The decision by US President Donald Trump to ban Chinese companies from using a US tariff loophole would hit tens of billions of dollars of trade and reduce China’s economic growth this year, according to new estimates by economists at Nomura Holdings Inc.
According to Nomura’s estimates, last year companies such as Shein (希音) and PDD Holdings Inc’s (拼多多控股) Temu shipped US$46 billion of small parcels to the US to take advantage of the rule that allows items with a declared value under US$800 to enter the US tariff-free.
Tariffs of 10 percent or more and other new costs would slash such shipments, cutting total export growth by 1.3 percentage points and reducing China’s GDP expansion this year by 0.2 percentage point, economists including Ting Lu (陸挺) wrote in a note.
Photo: AFP
The trade in small parcels grew rapidly over the past few years to take advantage of the loophole.
China officially reported about US$23 billion of those exports last year, according to a Bloomberg analysis of government data.
That is almost certainly an undercount, with reports that companies are shipping goods in bulk to Mexico and then breaking them down into small packages to enter the US.
That rise in package trade is one of the factors causing the widening gap between US and Chinese data on bilateral trade, as the Chinese side is counting at least some of the parcels while the US is not.

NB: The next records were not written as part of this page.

According to ML-r²SCAN, SrZnBeO3 in Cc has a m_e* of 0.4 m₀.
According to ML-r2SCAN+rVV10, the single-layer TiS3/Re(0001) interface has an ideal work of separation (unrelaxed) of 3.8 J/m².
Estimates from a network trained on simulations for materials that may not exist (not first-principles results).

ML-r²SCAN run on orthorhombic CaZnAg₂Ge (calcium zinc silver germanide) [Imm2] finished: free-carrier plasma frequency = 5.3 eV
ML-r²SCAN run on La2Mg4AlZnPd8 [R-3m] finished: free-carrier plasma frequency = 4.2 eV
ML-r²SCAN run on orthorhombic CaHf₈MnCu₂P₄ [Pmmn] finished: free-carrier plasma frequency = 2.3 eV
ML-r²SCAN run on tetragonal ordered YSe₀.₂S₀.₈ [I4/m] finished: free-carrier plasma frequency = 5.7 eV
ML-r²SCAN run on hexagonal Mn₂GaN (manganese gallium nitride) [P6₃/mmc] finished: free-carrier plasma frequency = 2.6 eV
ML-r²SCAN run on tetragonal YTa₂Si₂ (yttrium tantalum silicide) [I4/mmm] finished: free-carrier plasma frequency = 4.1 eV
ML-r²SCAN run on tetragonal NbSiSb₂Pt₁₁ [P4/mmm] finished: free-carrier plasma frequency = 3.2 eV
ML-r²SCAN run on tetragonal Sc₂RuPt₃Si₄ (scandium ruthenium platinum silicide) [P-4m2] finished: free-carrier plasma frequency = 3.9 eV
ML-r²SCAN+rVV10 run on Hg8Te7S [F-43m] finished: free-carrier plasma frequency = 0.4 eV
ML-r²SCAN run on tetragonal intermetallic La₃Cu₂Zn₄ [I-42m] finished: free-carrier plasma frequency = 3.3 eV
ML-r²SCAN run on orthorhombic intermetallic Ta₃W₃Ho₂ [Immm] finished: free-carrier plasma frequency = 4.1 eV
ML-r²SCAN run on Ba4SrCa4Y3 [Cm] finished: free-carrier plasma frequency = 1.2 eV
ML-r²SCAN run on Tb2Co2In [Cmmm] finished: free-carrier plasma frequency = 3.1 eV
ML-r²SCAN run on orthorhombic BaTi₃Nb₃N₈ (barium titanium niobium nitride) [Amm2] finished: free-carrier plasma frequency = 2.9 eV
ML-r²SCAN run on Ca5TlNb5 [P-6m2] finished: free-carrier plasma frequency = 2.4 eV
ML-r²SCAN run on triclinic intermetallic YZr₂Al₆ [P1] finished: free-carrier plasma frequency = 2.9 eV
ML-r²SCAN run on monoclinic Cu₆PtSi₂ (copper platinum silicide) [C2/m] finished: free-carrier plasma frequency = 6.1 eV
ML-r²SCAN run on Ti3Rh2AgAu [Cmmm] finished: free-carrier plasma frequency = 3.1 eV
ML-r²SCAN run on rhombohedral Ba₉Sr₆Ca₂Zn₄Pt₂₇ [R-3m] finished: free-carrier plasma frequency = 2.2 eV
ML-r²SCAN run on tetragonal intermetallic Zr₂WNi [P4mm] finished: free-carrier plasma frequency = 4.3 eV
ML-r²SCAN run on BaAu2In3 [C2/m] finished: free-carrier plasma frequency = 3.8 eV
ML-r²SCAN run on orthorhombic intermetallic ScMn₂ [Cmmm] finished: free-carrier plasma frequency = 2.1 eV
ML-r²SCAN run on monoclinic Nb₄CN₂ [P2/m] finished: free-carrier plasma frequency = 4.2 eV
ML-r²SCAN run on monoclinic Ta₂NiN (tantalum nickel nitride) [P2₁/m] finished: ħω_p (r²SCAN) = 3.7 eV
ML-r²SCAN run on orthorhombic intermetallic Sr₂RhIr₂ [Immm] finished: free-carrier plasma frequency = 4.8 eV
ML-r²SCAN run on V3Ni12Al [P-6m2] finished: free-carrier plasma frequency = 2.0 eV
ML-r²SCAN run on Pr2PtGa7 [P-4m2] finished: free-carrier plasma frequency = 3.7 eV
ML-r²SCAN run on monoclinic intermetallic Ga₂CuNi₇Pt [Cm] finished: free-carrier plasma frequency = 4.0 eV
ML-r²SCAN run on tetragonal intermetallic Zr₄NiZn [I422] finished: free-carrier plasma frequency = 2.9 eV
ML-r²SCAN+rVV10, from the Fermi surface run on monoclinic FeRh₂Te₄ (iron rhodium telluride) [C2/m] finished: ⟨ħω_p⟩ = 1.9 eV
ML-r²SCAN run on hexagonal Sc₆Mn₃AlAs₄ (scandium manganese aluminum arsenide) [P-62m] finished: free-carrier plasma frequency = 1.9 eV
ML-r²SCAN run on tetragonal Pa₂HfSiN₂ [I4₁/amd] finished: free-carrier plasma frequency = 3.1 eV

China since 2020 has reported exporting more to the US than the US reports receiving from China, an abnormal gap that widened last year to US$86 billion.
The new tariff is already causing companies to raise prices, with Chinese logistics firm SF Express (運單追蹤) on Wednesday saying it would impose a 20 yuan (US$2.74) fee on all packages shipped from China or Hong Kong, as well as taking a 30 percent tariff deposit.